Finishing up the job

Here is an example of the whole pipeline I have written. It did take me a bit to figure out how filterByType could be parameterized by the thing I was filtering.

// TypedPipe[String] => TypedPipe[String], which is handily our input and output types.
val job = facts.parseJsonAsFact _                        andThen   //    TypedPipe[Fact]
          (facts.filterByType _).curried("observations") andThen   // => TypedPipe[Fact] (only observation related ones)
          facts.filterNewest _                           andThen   // => TypedPipe[Fact] (only the newest of any given subject/property)
          createMeasurementDate _                        andThen   // => TypedPipe[Fact] (new records with measurement_date in the stream)
          mergeObservations _                            andThen   // => TypedPipe[Observation] combine facts into observations
          renderAsJson _                                           // => TypedPipe[String] observations spun out as json

def filterByType(filter : String, pipe : TypedPipe[Fact]) : TypedPipe[Fact] = {
  pipe.filter { _.subject.startsWith(filter) }
}

The filtering is easy. But there’s a little trick in that the .groupBy call changes a TypedPipe into a Grouped, which has two type arguments - the “group key” and the type of the values that match that key.

Second note: the custom sorting of facts was a hurdle I had to get over, turned out to be easy - just define the sorting, and call it in a rather unintuitive way.
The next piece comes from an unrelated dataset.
["O", 0.3211, 0.4433, 0.707], ["O", 0.8674, 0.6844, 0.6519], ["O", 0.8012, 0.2599, 0.7755], ["Ho", 0.7917, 0.34, 0.6798], ["O", 0.9942, 0.0419, 0.7813], ["Ho", 0.8545, 0.827, 0.8729], ["O", 0.9251, 0.7353, 0.7134], ["Ho", 0.9701, 0.4016, 0.7445], ["O", 0.7436, 0.8738, 0.9082], ["O", 0.2341, 0.1825, 0.8377], ["O", 0.3432, 0.9944, 0.8993], ["Ho", 0.4082, 0.0585, 0.6839], ["O", 0.152, 0.9062, 0.6521], ["Ho", 0.0109, 0.4746, 0.8675], ["Tb", 0.7573, 0.5828, 0.7441], ["O", 0.1612, 0.1509, 0.9078], ["O", 0.2622, 0.8697, 0.7052], ["Ho", 0.1708, 0.9797, 0.9296], ["O", 0.9164, 0.0545, 0.8709], ["O", 0.1248, 0.353, 0.7679], ["O", 0.3807, 0.546, 0.8306], ["O", 0.4747, 0.9579, 0.6516], ["Ho", 0.1188, 0.0879, 0.6732], ["Ho", 0.6855, 0.4394, 0.8776], ["Ho", 0.1303, 0.2497, 0.868], ["O", 0.2027, 0.36, 0.9578], ["Ho", 0.0605, 0.7144, 0.6807], ["O", 0.497, 0.8416, 0.8733], ["Ho", 0.9919, 0.9338, 0.7396], ["Tb", 0.1603, 0.005, 0.8086], ["O", 0.3421, 0.1566, 0.9574], ["Tb", 0.9352, 0.0759, 0.9246], ["O", 0.8623, 0.47, 0.9026], ["O", 0.669, 0.7126, 0.8376], ["O", 0.4984, 0.294, 0.9015], ["O", 0.9095, 0.9652, 0.6933]]}, "definitions": "The barrier for holes is the channel's valence edge less the insulator's, and that for electrons is the insulator's conduction edge less the channel's. By our own rule, the glass's valence edge passes over one filled level for every 20 anions, which in oxides usually puts it 0.2 to 0.7 eV under the highest, and with nitrogen can put it further. Its conduction edge passes over up to as many empty levels that are spread over fewer than ten atoms.", "run_times": ["r²SCAN and HSE06 on the channel's crystal in our DFT code (4 atoms): 11 s on 16 vCPUs (Intel Xeon).", "melt, quench and vibrations of the glass with PET-MAD, 6 runs (100 atoms): 1,574 to 2,303 s each on 4 vCPUs (AMD EPYC).", "r²SCAN relaxation of the glass in our DFT code, 6 runs (100 atoms): 156 to 821 s each on 16 vCPUs (Intel Xeon).", "levels of the glass in our DFT code, once with HSE06 and twice with dielectric-dependent PBE0, 6 runs (100 atoms): 279 to 412 s each on 16 vCPUs (Intel Xeon).", "melt and quench of the insulator on the channel with PET-MAD, 10 runs (277 atoms): 1,018 to 1,668 s each on 16 vCPUs (AMD EPYC, Intel Xeon).", "r²SCAN relaxation of the stack in our DFT code, 10 runs (367 atoms): 506 to 713 s each on 16 vCPUs (Intel Xeon)."]}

def filterNewest(pipe : TypedPipe[Fact]) : TypedPipe[Fact] = {
  pipe
    .groupBy { fact : Fact => (fact.subject, fact.property) } // => Grouped[Fact, (String, String)]
    .sortedReverseTake(1)(AssertedAtOrdering)
    .values
    .flatten
}

object AssertedAtOrdering extends Ordering[Fact] {
  def compare(a:Fact, b:Fact) = a.asserted_at compare b.asserted_at
}

I won’t go into all the pieces of my whole pipeline, most of it isn’t all that interesting, but I do want to note that you can return more or less records from a pipe than came in. It doesn’t have to be a 1:1 tranformation.

For example, I needed both the date and the full datetime in my observation domain object. This function does that for me by splitting the pipe in two with filters, sidelining the uninteresting half (not_measurement_at_pipe), returning multiple values from the measurement_at_pipe. Finally the sidelined pipe can be merged back into the stream.

def createMeasurementDate(pipe : TypedPipe[Fact]) : TypedPipe[Fact] = {
  val measurement_at_pipe     = pipe.filter    { fact : Fact => fact.property == "measurement_at" }
  val not_measurement_at_pipe = pipe.filterNot { fact : Fact => fact.property == "measurement_at" }
  val converted_pipe = measurement_at_pipe
    .flatMap { fact : Fact =>
      List(
            fact,
            fact.copy(property = "measurement_date",
                      value    = jString(fact.value.stringOr("0000-00-00").substring(0, "yyyy-mm-dd".length)))
          )
    }

  converted_pipe ++ not_measurement_at_pipe
}

Final Thoughts

I really like the Typed api for writing jobs. The Scala compiler informs you of errors (which is a much faster testing cycle than waiting for Hadoop to run a compiled jar and fail at some point. That makes it a 10 second response time, versus a 5 minute response time).

In addition, it’s so much easier to keep track of real classes and work on them, than trying to track sets of untyped, named fields.

So use the TypedApi, and let Scala do more of the work for you.